Problem Statement

You are given a rectangle as a list [x1, y1, x2, y2], where (x1, y1) is the coordinate of its bottom-left corner, and (x2, y2) is the coordinate of its top-right corner. The top and bottom edges of the rectangle are parallel to the X-axis, and the left and right edges are parallel to the Y-axis.

Two rectangles overlap if the rectangles share a part of the area; mere touching at edges or corners doesn't count.

Given two rectangles rec1 and rec2, return true if they overlap, otherwise return false.

Examples

• Example 1:

  • Input: rec1 = [0, 0, 1, 1], rec2 = [1, 1, 2, 2]
  • Expected Output: false
  • Justification: The two rectangles touch at a corner but do not share any area, thus they do not overlap.

• Example 2:

  • Input: rec1 = [0, 0, 2, 2], rec2 = [1, 1, 3, 3]
  • Expected Output: true
  • Justification: The rectangles share a part of their area, thus they overlap.

• Example 3:

  • Input: rec1 = [1, 1, 3, 3], rec2 = [2, 2, 4, 4]
  • Expected Output: true
  • Justification: These rectangles share a central area, thereby confirming overlap.

Solution

To solve this problem, we approach it by checking the conditions under which rectangles do not overlap, which simplifies the problem significantly. We know that if one rectangle is to the left, right, above, or below the other, they do not overlap. This method is effective because it reduces the problem to simple comparisons of the x and y coordinates of the rectangles' corners.

Our approach involves checking if the maximum of the bottom-left x-coordinates is less than the minimum of the top-right x-coordinates and if the maximum of the bottom-left y-coordinates is less than the minimum of the top-right y-coordinates. If both conditions are true, the rectangles overlap. This method is both simple and efficient, avoiding unnecessary calculations and complexities involved in area computation or edge/corner cases.

Step-by-Step Algorithm

1. Check Left: Verify if the right edge (x2 value) of the first rectangle (rec1) is to the left of the left edge (x1 value) of the second rectangle (rec2). This is done by comparing if rec1[2] <= rec2[0].

2. Check Right: Determine if the left edge (x1 value) of rec1 is to the right of the right edge (x2 value) of rec2. This involves checking if rec1[0] >= rec2[2].

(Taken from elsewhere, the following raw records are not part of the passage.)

(10-11)-oriented NiF$_3$ surface [R-3, No. 148], half a plane of Ni termination above F; r²SCAN+U (remark: The electron affinity lies outside the usual range, so it may be wrong); vertical relaxation of surface nickel (negative towards the centre of the slab) -1.61 angstrom
(10-11)-oriented YZrAs$_2$ surface [R-3m, No. 166], half a plane of Y termination above As; r2SCAN meta-GGA; vertical relaxation of surface yttrium (negative towards the centre of the slab) -0.21 angstrom
(010)-oriented ZrNb$_5$C$_5$ surface [C2/m, No. 12], ZrNb$_5$C$_5$ termination above ZrNb$_5$C$_5$; r2SCAN meta-GGA; vertical relaxation of surface zirconium (negative towards the centre of the slab) -0.02 angstrom; vertical relaxation of surface niobium (negative towards the centre of the slab) -0.17 angstrom
thortveitite-type In2Ge2O7 [C2/m], (111) surface, ending in O over InO; r2SCAN meta-GGA; vertical relaxation of surface oxygen (negative towards the centre of the slab) -0.16 angstrom
(10-10)-oriented Cr$_2$Te$_3$ surface [P-31c, No. 163], half a plane of Cr$_2$Te$_4$ termination above Cr$_3$Te$_4$; r2SCAN meta-GGA; vertical relaxation of surface chromium (negative towards the centre of the slab) -0.41 angstrom
(001)-oriented SrFe(PO$_4$)F$_2$ surface [P2$_1$/c, No. 14], O termination above O (out of SrPO), F, SrP (out of SrPO) and O$_2$F; r²SCAN+U; vertical relaxation of surface oxygen (negative towards the centre of the slab) -0.53 angstrom
(112)-oriented HfZr$_3$O$_8$ surface [P-1, No. 2], 2 O termination above 2 O and 2 O; r2SCAN meta-GGA; vertical relaxation of surface oxygen (negative towards the centre of the slab) -0.01 angstrom
(100)-oriented ZnC$_4$N$_2$S$_4$O$_8$F$_{12}$ surface [P2$_1$/c, No. 14], F termination above F; r²SCAN+rVV10; vertical relaxation of surface fluorine (negative towards the centre of the slab) 0.03 angstrom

3. Check Below: Check if the top edge (y2 value) of rec1 is below the bottom edge (y1 value) of rec2 by comparing if rec1[3] <= rec2[1].

4. Check Above: Ascertain if the bottom edge (y1 value) of rec1 is above the top edge (y2 value) of rec2. This is done by verifying if rec1[1] >= rec2[3].

5. Return Result: If none of the above conditions are true, it means that rec1 and rec2 overlap. Return true in this case. If any of the conditions are met, it implies that the rectangles do not overlap; hence, return false.

Algorithm Walkthrough with Example

Given rectangles rec1 = [1, 1, 3, 3] and rec2 = [2, 2, 4, 4]:

1. Check Left: Compare if the right edge of rec1 (3) is to the left of the left edge of rec2 (2). This is not true since 3 is not less than or equal to 2.

2. Check Right: Determine if the left edge of rec1 (1) is to the right of the right edge of rec2 (4). This condition is false because 1 is not greater than or equal to 4.

3. Check Below: Check if the top edge of rec1 (3) is below the bottom edge of rec2 (2). This is false since 3 is not less than or equal to 2.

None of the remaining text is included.